Diego Cortizas: Fashion is a very demanding line of business. Designers and makers have to be quick in terms of conceptualizing ideas and translating them into wearable clothes. Ideas need to be always fresh. But it’s very beautiful to see that the idea you had a week or two ago becomes something that other people wear after. When I have this idea for designs, the production teams start doing them, and then I see somebody already wearing it, giving life to it. So beautiful. Oh wow. And then I get feedback about the dresses. It feels really good.

We know, though, that we have to always offer something different to the customers.

At Chula, we listen to what the people want. If they see our clothes and want it altered, like adding sleeves or making it shorter or longer, we accept the job. We give them our original style, but we always want them to know that we can play with it, depending on what they want.

Good Times2: Do you plan to offer Chula in Cambodia?
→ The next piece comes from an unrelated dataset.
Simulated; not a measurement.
{"formula": "Ba5SiO4Cl6", "space_group": "C2/c", "property": "refractive index and optical absorption", "method": {"name": "r²SCAN by independent particles, moved to HSE06's gap, without excitons, local fields, phonons or spin–orbit coupling", "program": "dft", "known_error": "In our tests on 54 crystals with direct gaps over 1.2 eV, it missed the refractive index measured below the gap by 3% on average, while Abbe numbers were about a quarter too high, and absorption near the edge was often only half the measured."}, "notes": ["The onsets share the error of HSE06's gap. In our tests on 19 crystals other than halides to which it gave over 6 eV, HSE06 missed the measured gap, mostly an edge of absorption, by 0.65 eV on average, and was usually too narrow.", "The remaining notes are on the crystal's structure and ground state.", "The gap in r²SCAN is typically 20 to 30% too narrow, by our tests."], "structure": {"cell": {"a": 9.485, "b": 14.791, "c": 11.777, "beta": 104.7}, "sites": [["Ba", "4e", 0, 0.7019, 0.25], ["Ba", "8f", 0.0541, 0.1271, 0.4803], ["Ba", "8f", 0.1535, 0.4225, 0.1334], ["Si", "4e", 0, 0.9227, 0.25], ["O", "8f", 0.0786, 0.02, 0.8674], ["O", "8f", 0.1211, 0.1438, 0.7145], ["Cl", "4c", 0.25, 0.25, 0], ["Cl", "4e", 0, 0.2584, 0.25], ["Cl", "8f", 0.1314, 0.3499, 0.5498], ["Cl", "8f", 0.1771, 0.4713, 0.8674]], "relaxed_in": "r²SCAN", "starting_structure": "a measured one from the Crystallography Open Database"}, "values": {"refractive_index_at_long_wavelengths": 1.73, "electronic_permittivity": 3.0, "refractive_index_at_589_nm": 1.75, "refractive_index_at_589_nm_by_polarisation": {"at 32° from a": 1.75, "along b": 1.75, "at 17° from c": 1.76}, "birefringence_at_long_wavelengths": 0.015, "birefringence_at_589_nm": 0.015, "abbe_number": 49, "onset_of_direct_absorption_at_1_per_μm_eV": 6.59, "onset_above_band_gap_eV": 0.37, "onset_of_direct_absorption_at_10_per_μm_eV": 7.1, "direct_absorption_at_589_nm_per_μm": 0, "efficiency_of_an_ideal_solar_cell_0.5_μm_thick_by_direct_absorption_percent": 0.0}, "ground_state": {"method": "r²SCAN", "program": "dft", "energy_above_hull_meV_per_atom": 0, "magnetic_order": "none"}, "notes_on_the_results": {"notes": ["Every transition is moved up by 0.86 eV, which makes the least direct gap 6.22 eV, as in HSE06. That is also its band gap.", "The transition across r²SCAN's least direct gap, at Γ, is weak: its Kane energy 2|p|²/m is 0.06 eV, as a mean over polarisations. The first transition at that point whose mean Kane energy is 1 eV or more lies 0.54 eV higher.", "Direct absorption that is under 1 per μm, but can still matter in a thick piece, begins at the least direct gap of 6.22 eV.", "Some polarisation reaches 1 per μm at 6.56 eV, and at 6.75 eV all of them do, a spread of 0.19 eV. The first polarisation lies at 38° from c and the last at 31° from c, 68° apart.", "Up to 13 eV, the mean ε₂, smoothed, has a peak of 5.2 at 8.9 eV."]}, "run_times": {"this_property": ["HSE06 single point with band energies (32 atoms, 8 k-points, bands at 3 k-points): 36 s on 32 vCPUs (AMD EPYC).", "r²SCAN single point with independent-particle optics, 2 runs (32 atoms, 24 k-points): 36 s (1 k-point for the optics, 132 empty bands) and 15 min (195 empty bands) on 16 vCPUs (AMD EPYC).", "Together these used 4.6 vCPU-hours."]}}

Diego Cortizas: I visited Phnom Penh and Siem Reap several years ago. When I came back here, I realised that the city [Phnom Penh] has changed a lot. It felt like coming back to a new place. They made really wonderful changes and developments. From what I saw, the fashion styles here are different from Vietnam’s. Cambodian fashion is more on Indian or Hindu styles while Vietnam’s influence is from China.
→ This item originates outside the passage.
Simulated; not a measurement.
{"formula": "Ba2RhSbO6", "space_group": "Fm-3m", "property": "Mössbauer parameters", "of": {"nucleus": "121Sb"}, "method": {"name": "r²SCAN", "program": "dft", "known_error": "In our tests its isomer shifts missed 16 measured ones by 0.5 mm/s on average, and its quadrupole couplings missed 83 measured ones of various elements, three of them Sb's, by 10% in the median."}, "notes": ["The parameters are for atoms at rest. Velocities are for the γ ray of 37.13 keV.", "The isomer shift is against InSb, from the density at the nucleus by a straight line that is fitted to the measured shifts of 16 sites. In our tests that line put InSb itself at +0.47 mm/s, and not at zero. How well it ranks similar crystals hasn't been tested.", "The values leave out spin–orbit coupling."], "caution": "The crystal's structure or ground state is in some doubt; see the notes after the results.", "values": {"sites": {"Sb": {"isomer_shift_mm_per_s": 8.52, "quadrupole_coupling_mm_per_s": 0}}}, "structure": {"cell": {"a": 8.129}, "sites": [["Ba", "8c", 0.25, 0.25, 0.25], ["Rh", "4a", 0, 0, 0], ["Sb", "4b", 0.5, 0.5, 0.5], ["O", "24e", 0.2558, 0, 0]], "relaxed_in": "r²SCAN", "starting_structure": "a calculated one from the Alexandria database"}, "ground_state": {"method": "r²SCAN", "program": "dft", "energy_above_hull_meV_per_atom": 31, "magnetic_order": "none"}, "notes_on_the_results": {"notes": ["By Löwdin's projections, Sb's valence shell holds 0.92 s and 1.78 p electrons. These counts move charge from anions to cations, so they compare only between sites with like neighbours, and to about 0.03 electron. In a few test crystals an s electron was worth about −19 mm/s of shift, and a p electron +1.", "The remaining notes are on the crystal's structure and ground state.", "The ground state's bands, in r²SCAN, touch or overlap only slightly, and that functional can close a real gap.", "Spin–orbit coupling takes the ground state's density of states at the Fermi level from 0.19 to 0.02 per eV per atom."]}, "run_times": {"this_property": ["r²SCAN single point with electric field gradients, 2 runs (10 atoms): 12 s (11×11×11 k-mesh) and 18 s (14×14×14 k-mesh) on 4 vCPUs (AMD EPYC).", "r²SCAN single point (10 atoms, 9×9×9 k-mesh): 10 s on 4 vCPUs (AMD EPYC).", "Together these used 2.7 vCPU-minutes."]}}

If I will put up Chula Fashion here, we will need to make something that is uniquely Cambodian because we want Cambodian customers to feel that the designs are made solely for them. We will study and make some research about the market, and the styles. But we hope to pursue Phase 1 – putting up a boutique here before December. We will give them a collection of Cambodia-style clothes. If it turns out good, we will proceed to Phase 2 – looking for a bigger space and putting up a house where the entire production would take place. I really want to bring Chula here in the future.